The Corner

Palin Uses Her Voice in Response to Tucson

Sarah Palin’s video statement likely won’t satisfy many of her critics. But she did a good job of answering criticisms without making it about her.

But about her: She does get in a quote from the past campaign year — in Arizona — lost on most who have been pointing to a map these past few days.

She’ll get grief for quoting Reagan, but it was a good quote. 

The last two sentences here are likely to be among the most quoted on Palin TV today (MSNBC): 

If you don’t like a person’s vision for the country, you’re free to debate that vision. If you don’t like their ideas, you’re free to propose better ideas. But, especially within hours of a tragedy unfolding, journalists and pundits should not manufacture a blood libel that serves only to incite the very hatred and violence they purport to condemn. That is reprehensible.

This will, too: 

Acts of monstrous criminality stand on their own. They begin and end with the criminals who commit them, not collectively with all the citizens of a state, not with those who listen to talk radio, not with maps of swing districts used by both sides of the aisle, not with law-abiding citizens who respectfully exercise their First Amendment rights at campaign rallies, not with those who proudly voted in the last election.

Some of the other lines are the most profound but may be lost in the coverage. Those last few paragraphs are beautiful and true. That may be lost on everyone who already has an opinion about the woman who delivered them. 

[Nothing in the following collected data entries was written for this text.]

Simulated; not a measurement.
{"formula": "NbB2", "space_group": "P6/mmm", "property": "relaxed structure and ground state", "method": {"name": "HSEsol", "program": "dft", "in_general": "The crystal is relaxed with density functional theory in a plane-wave PAW code, using HSEsol, a hybrid of PBEsol with a quarter of exact exchange at short range, with spin. DFT starts from a learned potential's guess (PET-MAD or PET-OMat) where that lies near the starting structure, and from the starting structure too where the guess goes far. A few collinear magnetic orders are tried wherever a moment survives, and the relaxation keeps the starting symmetry unless such an order lowers it. All this is at 0 K, for perfectly ordered crystals, without zero-point energy, spin–orbit coupling, a Hubbard U or long-range dispersion forces. Here r²SCAN relaxes each crystal first and searches its magnetic orders. HSEsol then relaxes it again on a coarser k-mesh, and its energy is corrected to the usual mesh by the change that r²SCAN shows between the two. In HSE06, where we tested it, that leaves an error of about 2 meV per atom in an insulator, and up to 20 in a metal. Where both functionals give a crystal no moments and a gap of over 0.15 eV, and r²SCAN shows that the coarser mesh displaces its structure, that is corrected in the same way.", "caveats": ["HSEsol keeps HSE06's screening length, which HSE06's authors chose partly by its agreement with 13 solids' measured band gaps."]}, "notes": ["HSEsol began from r²SCAN's result, and ran on a coarser k-mesh. Its energy is corrected to the usual mesh by the change that r²SCAN shows between the two, which in a metal leaves it uncertain by 5 to 20 meV per atom."], "structure": {"cell": {"a": 3.088, "c": 3.267}, "sites": [["Nb", "1a", 0, 0, 0], ["B", "2d", "1/3", "2/3", 0.5]], "relaxed_in": "HSEsol", "starting_structure": "a calculated one from the Materials Project", "before_relaxation": {"space_group": "P6/mmm", "cell": {"a": 3.111, "c": 3.345}, "sites": [["Nb", "1a", 0, 0, 0], ["B", "2d", "1/3", "2/3", 0.5]]}}, "values": {"volume_Å3_per_atom": 8.99, "density_g_per_cm3": 7.05, "formation_energy_eV_per_atom": -0.843, "band_gap_eV": 0.0, "magnetic_order": "none"}, "notes_on_the_results": {"notes": ["Relaxed NbB₂: space group P6/mmm, 3 atoms in the primitive cell, 8.99 Å³ per atom, 7.05 g/cm³", "Neighbours: Nb has 12 B at 2.42 Å and 8 Nb (6 at 3.09 and 2 at 3.27 Å). B has 3 B at 1.78 Å and 6 Nb at 2.42 Å.", "Formation energy: −0.843 eV per atom, from bcc Nb (space group Im-3m) and α-rhombohedral B (space group R-3m).", "Magnetism: no moments. No lower state with moments came from a search in r²SCAN, or from a start with high spins in HSEsol.", "r²SCAN had relaxed the crystal to 9.23 Å³ per atom.", "Band gap (HSEsol): none, so it is a metal."]}, "run_times": {"this_calculation": ["r²SCAN single point, 6 runs (3 atoms): from 2 s (11×11×11 k-mesh, light settings) to 4 s (8,820 k-points) on 4 vCPUs (AMD EPYC), summing to 18 s.", "r²SCAN relaxation, 2 runs (3 atoms, 6 steps): 4 s (1,584 k-points) and 8 s (8,820 k-points) on 4 vCPUs (AMD EPYC).", "HSEsol single point, 3 runs (3 atoms, 10×10×10 k-mesh): from 15 s to 43 s (spin-polarised) on 16 vCPUs, summing to 76 s.", "HSEsol relaxation (3 atoms, 10×10×10 k-mesh, 5 steps): 44 s on 16 vCPUs (AMD EPYC).", "Together these used 34 vCPU-minutes."]}}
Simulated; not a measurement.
{"formula": "LaCdSnH", "space_group": "P4/nmm", "property": "plasma frequency and Fermi velocity", "method": {"name": "r²SCAN", "program": "The DFT code and BoltzTraP2 26.3.1", "known_error": "In our tests on 28 metals, its plasma frequencies missed the measured ones by 13% in the median and were mostly too high, most of all in the magnets Fe and FeSn, at 1.7 and 2.6 times the measured."}, "notes": ["BoltzTraP2 interpolated the bands from 5313 irreducible k-points. The sums over the Fermi surface are at 300 K, without spin–orbit coupling. The plasma frequency is Drude's, unscreened. All electrons are taken to have one mean free path λ, which isn't calculated. Correlations that make electrons heavier are left out."], "caution": "Some of these results are doubtful; see the notes after them.", "structure": {"origin_choice": 2, "cell": {"a": 4.502, "c": 8.364}, "sites": [["La", "2c", 0.25, 0.25, 0.361], ["Cd", "2a", 0.75, 0.25, 0], ["Sn", "2c", 0.25, 0.25, 0.7745], ["H", "2b", 0.75, 0.25, 0.5]], "relaxed_in": "r²SCAN", "starting_structure": "a guess, made by putting other elements into another crystal's structure, and relaxing or resizing it with learned potentials"}, "values": {"plasma_frequency_eV": 1.35, "rms_fermi_velocity_1e5_m_per_s": 4.92, "resistivity_times_mean_free_path_1e-16_ohm_m2": 147, "lowest_plasma_frequency_eV": 1.13, "highest_plasma_frequency_eV": 1.44, "resistivity_times_mean_free_path_along_best_axis_1e-16_ohm_m2": 138, "resistivity_times_mean_free_path_along_worst_axis_1e-16_ohm_m2": 170}, "ground_state": {"method": "r²SCAN", "program": "dft", "energy_above_hull_meV_per_atom": 0, "magnetic_order": "none"}, "notes_on_the_results": {"notes": ["The plasma frequency is 1.44 eV in the ab plane and 1.13 along c, with a root mean square of 1.35. On their own k-mesh, these sums have 0.061 states per eV and atom at the Fermi level.", "The resistivity times λ is 138 × 10⁻¹⁶ Ω m² in the ab plane and 170 along c, with a harmonic mean of 147.", "In this method it has few carriers, whose number rests on a slight overlap of the bands, so these figures are only rough."]}, "run_times": {"this_property": ["r²SCAN single point with band energies, 2 runs (8 atoms, 294 k-points): 14 s (bands at 54 k-points) and 16 s (bands at 126 k-points) on 4 vCPUs (Intel Xeon).", "r²SCAN single point with band energies, 10 runs (8 atoms, 294 k-points): from 10 s (bands at 320 k-points) to 45 s (bands at 1,920 k-points) on 16 vCPUs, summing to 3.2 min.", "BoltzTraP2, band interpolation and Boltzmann transport, 5 runs (8 atoms, 5 bands): from 2 s (54 irreducible k-points) to 24 s (1,920 irreducible k-points) on 4 vCPUs (AMD EPYC), summing to 37 s.", "BoltzTraP2, band interpolation and Boltzmann transport (8 atoms, 5 bands, 5,313 irreducible k-points): 4.0 min on 32 vCPUs (Intel Xeon).", "Together these used 3.0 vCPU-hours."]}}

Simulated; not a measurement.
{"formula": "Cs4Na3CeF12", "space_group": "Im-3m", "property": "electric field gradients and quadrupole couplings", "method": {"name": "r²SCAN", "program": "dft", "known_error": "In our tests on 74 crystals, none a known magnet or with a U, 83 quadrupole couplings lay typically 10% from the measured ones, but small ones can be far off, and in four salts with nearly degenerate d orbitals Fe's Mössbauer splittings were mostly 1.6 to 3 times too large."}, "notes": ["The gradients are for atoms at rest. Vzz is the tensor's principal value of largest size. A coupling is the size of eQVzz/h, for the isotope's tabulated quadrupole moment Q (Stone, IAEA, INDC(NDS)-0833, 2021). A site's number counts its element's sites in the structure's order.", "Spin–orbit coupling is left out, which can move the gradients at and beside Ce. In our tests it moved some heavy elements' by next to nothing, and Bi's in Bi₂Se₃ by over half.", "The remaining notes are on the crystal's structure and ground state.", "r²SCAN leaves the 4f electron of trivalent Ce at the Fermi level, which can make an insulator a metal. A partly filled 4f shell has several states in r²SCAN, and a calculation can end in one that is up to 0.1 eV per atom above the lowest.", "Without a U, r²SCAN can turn an insulating oxide or halide with moments into a metal.", "r²SCAN can give a metal moments that are too large, or that the real one lacks, and can choose the wrong order."], "caution": "Some of these results are doubtful; see the notes after them.", "values": {"sites": {"Cs": {"Vzz_1e21_V_per_m2": 9.48, "asymmetry": 0.57, "isotope": "133Cs", "quadrupole_coupling_size_MHz": 0.786, "highest_NQR_line_MHz": 0.163}, "Na": {"Vzz_1e21_V_per_m2": 1.49, "asymmetry": 0.21, "Vzz_axis": "along ⟨100⟩ (towards a neighbouring F)", "isotope": "23Na", "quadrupole_coupling_size_MHz": 3.76, "highest_NQR_line_MHz": 1.89}, "Ce": {"Vzz_1e21_V_per_m2": null}, "F1": {"Vzz_1e21_V_per_m2": 7.94, "asymmetry": 0.04}, "F2": {"Vzz_1e21_V_per_m2": 2.06, "asymmetry": 0.0}}}, "structure": {"cell": {"a": 9.071}, "sites": [["Cs", "8c", 0.25, 0.25, 0.25], ["Na", "6b", 0, 0.5, 0.5], ["Ce", "2a", 0, 0, 0], ["F", "12d", 0.25, 0, 0.5], ["F", "12e", 0.2373, 0, 0]], "relaxed_in": "r²SCAN", "starting_structure": "a calculated one from the Alexandria database"}, "ground_state": {"method": "r²SCAN", "program": "dft", "energy_above_hull_meV_per_atom": 61, "magnetic_order": "ferromagnetic", "kind_of_order_is_decided_in_this_method": false}, "notes_on_the_results": {"notes": ["In 10²¹ V/m², Vzz comes out as −1.24 (asymmetry 0.00) at Ce. That isn't given as a value, since the f shell may be partly filled, and this calculation can't be relied on for which of its orbitals are filled.", "At Cs, F1 and F2, a coarser mesh of k-points may change the gradient by up to a quarter, or by 0.04 × 10²¹ V/m² where it is small.", "The gradients are those of the magnetic state, whose order, uneven filling of the orbitals or slight distortion can give a site a gradient or an asymmetry that the structure's symmetry forbids. Where it makes a site's atoms differ, the largest is given. Vzz runs from +7.20 to +9.48 at Cs. An NQR line leaves out the hyperfine field of that order, which would split it.", "The remaining notes are on the crystal's structure and ground state.", "The magnetic order is undecided, since the lowest states are too close to rank with confidence.", "A distortion to a lower symmetry strains the crystal by up to 0.6% and shifts atoms by up to 0.06 Å, which is averaged out in the structure that is given.", "The ground state's Fermi level lies less than 0.1 eV below a gap of about 1.4 eV, with 1 hole between them for every 20 atoms."]}, "run_times": {"this_property": ["r²SCAN single point with electric field gradients, 2 runs (20 atoms, spin-polarised): 66 s (256 k-points) and 72 s (8×8×8 k-mesh) on 16 vCPUs (Intel Xeon)."]}}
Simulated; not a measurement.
{"formula": "SrMnGe", "space_group": "P4/nmm", "property": "magnetic ground state among collinear orders", "method": {"name": "r²SCAN+rVV10", "program": "dft", "known_error": "On insulators without a U in our tests, it told rightly whether a magnet has a net moment or is an antiferromagnet in 124 of 135, missed measured ordered moments by 0.4 μB on average, and gave an order to 9 of 22 that really have none. Its competing phases and elements may have used one too. Put on one zero, their energies agreed within 0.13 meV per atom in nine of ten, but about one magnetic run in fifty ended in another state."}, "notes": ["The moments are spins alone, and a site's is that within a sphere whose radius is about 0.4 of its atom's shortest bond.", "A crystal with this formula and space group has been made, but this one began from another, predicted structure, and needn't have the same arrangement of atoms."], "caution": "Some of these results are doubtful; see the notes after them.", "values": {"magnetic_order": "antiferromagnetic", "kind_of_order_is_decided_in_this_method": true, "net_moment_μB_per_formula_unit": 0.0, "site_moments_μB": {"Mn": [4.0, -4.0]}, "list_of_orders": [{"order": "the ground state's order (spins opposed in all of the Mn–Mn pairs at 3.14 Å, none at 4.44 Å and all at 7.42 Å)", "energy_meV_per_magnetic_atom": -276}, {"order": "spins opposed in all of the Mn–Mn pairs at 3.14 Å, none at 4.44 Å and none at 7.42 Å", "energy_meV_per_magnetic_atom": -271}, {"order": "spins opposed in half of the Mn–Mn pairs at 3.14 Å, all at 4.44 Å and all at 7.42 Å", "energy_meV_per_magnetic_atom": -179}, {"order": "spins opposed in half of the Mn–Mn pairs at 3.14 Å, all at 4.44 Å and none at 7.42 Å", "energy_meV_per_magnetic_atom": -170}, {"order": "parallel spins", "energy_meV_per_magnetic_atom": 0}]}, "structure": {"origin_choice": 2, "cell": {"a": 4.378, "c": 7.426}, "sites": [["Sr", "2c", 0.25, 0.25, 0.3306], ["Mn", "2a", 0.75, 0.25, 0], ["Ge", "2c", 0.25, 0.25, 0.7976]], "relaxed_in": "r²SCAN+rVV10", "starting_structure": "a guess, made by putting other elements into a structure that a learned potential had relaxed, and scaling its cell"}, "measured": ["The measured magnetic order is antiferromagnetic (quoted by Guin et al., Advanced Materials, 2021).", "The measured ordered moment of its Mn atoms is 3.29 μB, at a low temperature, by neutron diffraction (quoted by Klosek et al., arXiv:cond-mat/0411436, 2004).", "A real order can be non-collinear, or repeat over a longer distance than any of the few arrangements that are calculated.", "An ordered moment that is measured by neutrons includes the orbital part, and in an antiferromagnet is lowered by zero-point fluctuations of the spins, while a calculated one is the spin within a sphere."], "ground_state": {"method": "r²SCAN+rVV10", "program": "dft", "energy_above_hull_meV_per_atom": 0}, "notes_on_the_results": {"notes": ["By their coarse meshes of k-points, the list's energies can be several meV off.", "The crystal's relaxation moved far from the starting structure.", "The crystal's strongest bonds, judged by their lengths, formed layers before its relaxation, and now form a three-dimensional network.", "Spins are opposed in all of the Mn–Mn pairs at 3.10 Å and in none at 4.38 Å.", "This is the lowest state found from 13 collinear starts. The list's distances and energies, per Mn, are from rougher runs with fewer k-points, on the structure relaxed from parallel spins. With the two compared states relaxed and with the full k-points, this state lies 288 meV per Mn below parallel spins. The list leaves out further states, from −154 up.", "Calculated moments can open a gap as narrow as this crystal's in one that is really a metal, as r²SCAN's do in TaSe₂, though a real gap may also be wider."]}}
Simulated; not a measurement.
{"formula": "Sr2Ag3Sn2", "space_group": "C2/m", "property": "plasma frequency and Fermi velocity", "method": {"name": "r²SCAN", "program": "The DFT code and BoltzTraP2 26.3.1", "known_error": "In our tests on 28 metals, its plasma frequencies missed the measured ones by 13% in the median and were mostly too high, most of all in the magnets Fe and FeSn, at 1.7 and 2.6 times the measured."}, "notes": ["BoltzTraP2 interpolated the bands from 2341 irreducible k-points. The sums over the Fermi surface are at 300 K, without spin–orbit coupling. The plasma frequency is Drude's, unscreened. All electrons are taken to have one mean free path λ, which isn't calculated. Correlations that make electrons heavier are left out."], "values": {"plasma_frequency_eV": 3.67, "rms_fermi_velocity_1e5_m_per_s": 7.6, "resistivity_times_mean_free_path_1e-16_ohm_m2": 29.5, "lowest_plasma_frequency_eV": 2.38, "highest_plasma_frequency_eV": 4.46, "resistivity_times_mean_free_path_along_best_axis_1e-16_ohm_m2": 19.7, "resistivity_times_mean_free_path_along_worst_axis_1e-16_ohm_m2": 61.5}, "structure": {"cell": {"a": 11.717, "b": 4.717, "c": 7.338, "beta": 115.08}, "sites": [["Sr", "4i", 0.3507, 0, 0.2481], ["Ag", "2a", 0, 0, 0], ["Ag", "4i", 0.0918, 0, 0.4202], ["Sn", "4i", 0.3637, 0, 0.7749]], "relaxed_in": "r²SCAN", "starting_structure": "a calculated one from the Alexandria database"}, "ground_state": {"method": "r²SCAN", "program": "dft", "energy_above_hull_meV_per_atom": 89, "magnetic_order": "none"}, "notes_on_the_results": {"notes": ["The plasma frequency is 4.46 eV along b, 3.85 at 18° from [101] and 2.38 at 10° from [10−1], with a root mean square of 3.67. On their own k-mesh, these sums have 0.23 states per eV and atom at the Fermi level.", "The resistivity times λ is 19.7 × 10⁻¹⁶ Ω m² along b, 28.9 at 8° from [101] and 61.5 at 20° from [10−1], with a harmonic mean of 29.5."]}, "run_times": {"this_property": ["r²SCAN single point with band energies, 8 runs (7 atoms, 288 k-points): from 14 s (bands at 119 k-points) to 24 s (bands at 1,171 k-points) on 16 vCPUs, summing to 2.6 min.", "BoltzTraP2, band interpolation and Boltzmann transport, 4 runs (7 atoms, 4 bands): from 4 s (119 irreducible k-points) to 31 s (2,341 irreducible k-points) on 4 vCPUs (AMD EPYC), summing to 48 s.", "Together these used 45 vCPU-minutes."]}}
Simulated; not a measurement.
{"formula": "Sc3Sn", "space_group": "P6_3/mmc", "property": "plasma frequency and Fermi velocity", "method": {"name": "r²SCAN", "program": "The DFT code and BoltzTraP2 26.3.1", "known_error": "In our tests on 28 metals, its plasma frequencies missed the measured ones by 13% in the median and were mostly too high, most of all in the magnets Fe and FeSn, at 1.7 and 2.6 times the measured."}, "notes": ["BoltzTraP2 interpolated the bands from 624 irreducible k-points. The sums over the Fermi surface are at 300 K, without spin–orbit coupling. The plasma frequency is Drude's, unscreened. All electrons are taken to have one mean free path λ, which isn't calculated. Correlations that make electrons heavier are left out.", "These are the figures of the magnetic order that is given, and can change much with that order.", "The remaining notes are on the crystal's structure and ground state.", "r²SCAN can give a metal moments that are too large, or that the real one lacks, and can choose the wrong order."], "caution": "The crystal's structure or ground state is in some doubt; see the notes after the results.", "structure": {"cell": {"a": 6.364, "c": 5.197}, "sites": [["Sc", "6h", 0.8309, 0.6618, 0.25], ["Sn", "2c", "1/3", "2/3", 0.25]], "relaxed_in": "r²SCAN", "starting_structure": "a calculated one from the Materials Project"}, "values": {"plasma_frequency_eV": 2.61, "rms_fermi_velocity_1e5_m_per_s": 3.56, "resistivity_times_mean_free_path_1e-16_ohm_m2": 27.4, "lowest_plasma_frequency_eV": 2.46, "highest_plasma_frequency_eV": 2.68, "resistivity_times_mean_free_path_along_best_axis_1e-16_ohm_m2": 26.6, "resistivity_times_mean_free_path_along_worst_axis_1e-16_ohm_m2": 29.2, "spin_polarisation_of_current_percent": -24}, "ground_state": {"method": "r²SCAN", "program": "dft", "energy_above_hull_meV_per_atom": 0, "magnetic_order": "ferromagnetic"}, "notes_on_the_results": {"notes": ["The plasma frequency is 2.68 eV in the ab plane and 2.46 along c, with a root mean square of 2.61.", "The resistivity times λ is 26.6 × 10⁻¹⁶ Ω m² in the ab plane and 29.2 along c, with a harmonic mean of 27.4.", "The mean plasma frequency is 1.61 eV for the majority spin and 2.05 eV for the minority spin, which add in squares. In these sums the two spins have 0.17 and 0.29 states per eV and atom, with root-mean-square velocities of 3.61 and 3.54 × 10⁵ m/s. With one relaxation time, the current's spin polarisation is 24%, in favour of the minority spin.", "The remaining notes are on the crystal's structure and ground state.", "Learned potentials relaxed some other structures of this formula and put them higher, and DFT didn't calculate them, so one may still be lower."]}, "run_times": {"this_property": ["r²SCAN single point with band energies, 7 runs (8 atoms, 640 k-points, spin-polarised): from 15 s (bands at 50 k-points) to 30 s (bands at 624 k-points) on 16 vCPUs (AMD EPYC), summing to 2.5 min.", "BoltzTraP2, band interpolation and Boltzmann transport, 4 runs (8 atoms): from 4 s (15 bands, 50 irreducible k-points) to 8 s (15 bands, 624 irreducible k-points) on 4 vCPUs (Intel Xeon), summing to 21 s.", "Together these used 42 vCPU-minutes."]}}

There will be countless stories about whether or not Sarah Palin rose to the occasion. Was she presidential? The former governor was bizarrely forced into a all-consuming news story. With an appropriate pause, she made use of her voice to bring some light to some ridiculous frenzied noise. She made a good and responsible use of her voice, not for the first time.

And, while she may be on contract with Fox News, she may just keep MSNBC in business.